Asked to: Manager at Amazon
Option 1: The interviewer is not looking for the right answer because there can be many. What he/she is looking for is your logical approach in solving the answer. So you could start by probing more is first I would like to understand if 5,623 participants represent the number of team or individuals. Then ask the next logical question based on the answer.”
Option 2: 5,622. Assuming it is a single elimination tournament. All teams lose one game except the champs. It’s always # of teams – 1.
Q: There are 20 different socks of two types in a drawer in a completely dark room. What is the minimum number of socks you should grab to ensure you have a matching pair?
Asked to: Software development engineer in test at Web trends
Suggested answer: I’m not a mathematician, statistician, or highly analytical but if you pick up three socks they could still be all of same type — even if the odds are 50%. Odds do not equal reality. So the only way to ‘ensure you have a matching pair’ is to pick up 11 of the 20. This is the only foolproof guaranteed way to get a pair (in the real world and not the world of odds.)
Q: If you have a square room with no roof, and you had four flagpoles you had to plant on the walls so that each flagpole touched two walls, how would you do it?
Asked to: Software engineer at Cisco
Suggested answer: The answer was that by planting them on the corners, each one is touching two walls because each corner is part of two walls. I wanted to pierce two walls with a pole horizontally too. They said it was an innovative solution.
Q: There are 9 balls all of which weigh the same except one, what is the minimum weighings necessary to find the ball weighs more (or less)?
Asked to: Software engineer at DE Shaw & Co
Suggested answer: You could do this with two weighings assuming its a two pan balance — (1) place three balls on each side if they balance out then its the remaining three that has abnormal ball (2) out of that group, place one ball on each side — if balances it out, the abnormal ball is the remaining one. If the weighing in step (1) does not balance out, grab the group of three balls that is light or heavy and repeat step (2) described above.”
Q: You have 2 pieces of rope, each of which burns from one end to the other in 30 minutes (no matter which end is lit). If different pieces touch, the flame will transfer from one to the other. You cannot assume any rope properties that were not stated. Given only 1 match, can you time 45 minutes?
Asked to: ASIC verification engineer at Zoran
Option 1: Take one rope (Rope A), place it down as a circle. Light match and start burning rope A at the tips that are touching. When the rope completely burns out, 15 minutes will have passed (since both ends are burning and being consumed at once). Hold the second rope (Rope B) straight and place one end so that it will immediately catch fire when the two burning points from (Rope A) finally touch and are just about to burn out. Thus 15 minutes on Rope A + 30 minutes on Rope B gives you 45 mins.

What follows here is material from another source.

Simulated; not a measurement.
{"formula": "Hf2Mn2In", "space_group": "Cmmm", "property": "relaxed structure and formation energy", "method": {"name": "r²SCAN", "program": "dft", "known_error": "On magnetic metals in our tests, it missed measured formation enthalpies by 0.08 eV per atom and volumes by 2% on average. Its competing phases and elements may have used any of our builds. Put on one zero, their energies agreed within 0.13 meV per atom in nine of ten, but about one magnetic run in fifty ended in another state."}, "notes": ["A learned potential took the relaxation's first steps, and DFT finished it. No distortion of lower symmetry was looked for, except any that an order of spins or orbitals brings, so the crystal may be unstable against one.", "The values with spin–orbit coupling rest on a further run, with no atom moved and the spins started along c. All the others leave it out.", "The hull is built from a list of measured and predicted phases of these elements, in the same method. Most of those were relaxed by a learned potential and then loosely by DFT, which in a few left the potential's cell as it was.", "In our tests the cohesive energies of 22 transition metals missed by 0.4 eV per atom on average, and a compound carries its elements' errors in proportion.", "The states at the Fermi level are averaged over about 0.1 eV.", "r²SCAN can give a metal moments that are too large, or that the real one lacks, and can choose the wrong order.", "r²SCAN's large moments on Mn made several metals' volumes over 5% too large in our tests."], "caution": "Some of these results are doubtful; see the notes after them.", "structure": {"cell": {"a": 4.398, "b": 13.776, "c": 3.134}, "sites": [["Hf", "4i", 0, 0.1305, 0], ["Mn", "4j", 0, 0.3016, 0.5], ["In", "2c", 0.5, 0, 0.5]], "relaxed_in": "r²SCAN", "before_relaxation": {"source": "a calculated one from the Alexandria database", "space_group": "Cmmm", "cell": {"a": 3.587, "b": 13.558, "c": 3.7}, "sites": [["Hf", "4i", 0, 0.1395, 0], ["Mn", "4j", 0, 0.2934, 0.5], ["In", "2c", 0.5, 0, 0.5]]}}, "values": {"formation_energy_eV_per_atom": -0.085, "energy_above_hull_meV_per_atom": 133, "cohesive_energy_eV_per_atom": 4.4, "band_gap_eV": 0.0, "states_at_fermi_level_per_eV_per_atom": 0.69, "unenhanced_sommerfeld_coefficient_mJ_per_K2_per_mol_of_atoms": 1.63, "density_g_per_cm3": 10.17, "volume_Å3_per_atom": 18.99, "magnetic_order": "antiferromagnetic", "kind_of_order_is_decided_in_this_method": true, "net_moment_μB_per_formula_unit": 0.0, "formation_energy_with_spin_orbit_eV_per_atom": -0.087, "band_gap_with_spin_orbit_eV": 0.0, "states_at_fermi_level_with_spin_orbit_per_eV_per_atom": 0.71, "dimensions_of_bonding": 3, "is_polar": false, "nearest_neighbours_Å": {"Mn–Mn": 2.62, "Mn–In": 2.73, "Hf–Mn": 2.83}, "neighbours": {"Hf": "6 Mn (2 at 2.83 and 4 at 2.86 Å), 3 Hf (2 at 3.13 and 1 at 3.60 Å) and 4 In at 3.24 Å", "Mn": "4 Mn (2 at 2.62 and 2 at 3.13 Å), 1 In at 2.73 Å and 6 Hf (2 at 2.83 and 4 at 2.86 Å)", "In": "2 Mn at 2.73 Å (180° apart), 2 In at 3.13 Å and 8 Hf at 3.24 Å [cuboctahedron]"}, "lowest_mixture_of_other_formulas": [{"formula": "HfMn2", "space_group": "P6_3/mmc", "share_of_atoms": 0.6, "formation_energy_eV_per_atom": -0.192, "structure_is_from": "the Materials Project"}, {"formula": "HfIn", "space_group": "P4/mmm", "share_of_atoms": 0.4, "formation_energy_eV_per_atom": -0.257, "structure_is_by_analogy": true}], "energy_above_that_mixture_meV_per_atom": 133}, "notes_on_the_results": {"notes": ["The crystal's relaxation moved far from the starting structure.", "The formation energy is relative to hcp Hf, antiferromagnetic δ-Mn (lower in r²SCAN than its usual form) and tetragonal In.", "Another structure of this formula, one built by analogy with a form of Hf₂Ni₂In, in space group P4/mbm, lies 62 meV per atom below the crystal. That structure has a formation energy of −0.147 eV per atom and 18.6 Å³ per atom, and is listed with 10 atoms in its primitive cell. On its own mesh of k-points, that structure's gap is zero in r²SCAN."]}, "run_times": {"relaxation_and_ground_state": ["The learned potential PET-OMat, first guess at the structure, which DFT may not use (5 atoms): 11 s on 4 vCPUs (AMD EPYC).", "r²SCAN single point, 30 runs: from 7 s (5 atoms, 576 k-points, light settings) to 60 s (10 atoms, 288 k-points, spin-polarised, light settings) on 4 vCPUs, summing to 13 min.", "r²SCAN single point, 11 runs (10 atoms, spin-polarised): from 12 s (288 k-points, light settings) to 29 s (270 k-points, light settings) on 16 vCPUs, summing to 3.7 min.", "r²SCAN relaxation (5 atoms, 450 k-points, 6 steps): 20 s on 4 vCPUs (AMD EPYC).", "r²SCAN relaxation, 11 runs: from 12 s (5 atoms, 1,080 k-points, 5 steps) to 34 s (5 atoms, 450 k-points, spin-polarised, 9 steps) on 16 vCPUs, summing to 4.2 min.", "r²SCAN single point with band energies (10 atoms, 468 k-points, bands at 234 k-points, spin-polarised): 36 s on 16 vCPUs (AMD EPYC).", "r²SCAN single point with density of states (10 atoms, 120 k-points, 960-point k-mesh for the density of states, spin-polarised): 19 s on 16 vCPUs (AMD EPYC).", "r²SCAN+SOC single point with density of states (10 atoms, 120 k-points, 960-point k-mesh for the density of states): 67 s on 16 vCPUs (AMD EPYC).", "Together these used 3.5 vCPU-hours."]}}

Option 2: Make a T simple.
Q: In front of you are three light switches. Only one does anything, and it turns on the light downstairs. From here you can’t see the light, and it makes no sound. You must determine which switch operates the light, but you can only go check it once. How do you figure out which switch is for the light?
Asked to: Software engineer at Raytheon
Suggested answer: Flip any switch you want. Wait for about 5-10 minutes to let the bulb heat up. Flip that same switch off, and another one on. Go check the light. If it’s off and hot, it was the first switch, if it’s on it was the second and if it’s cold and off, it was the last one.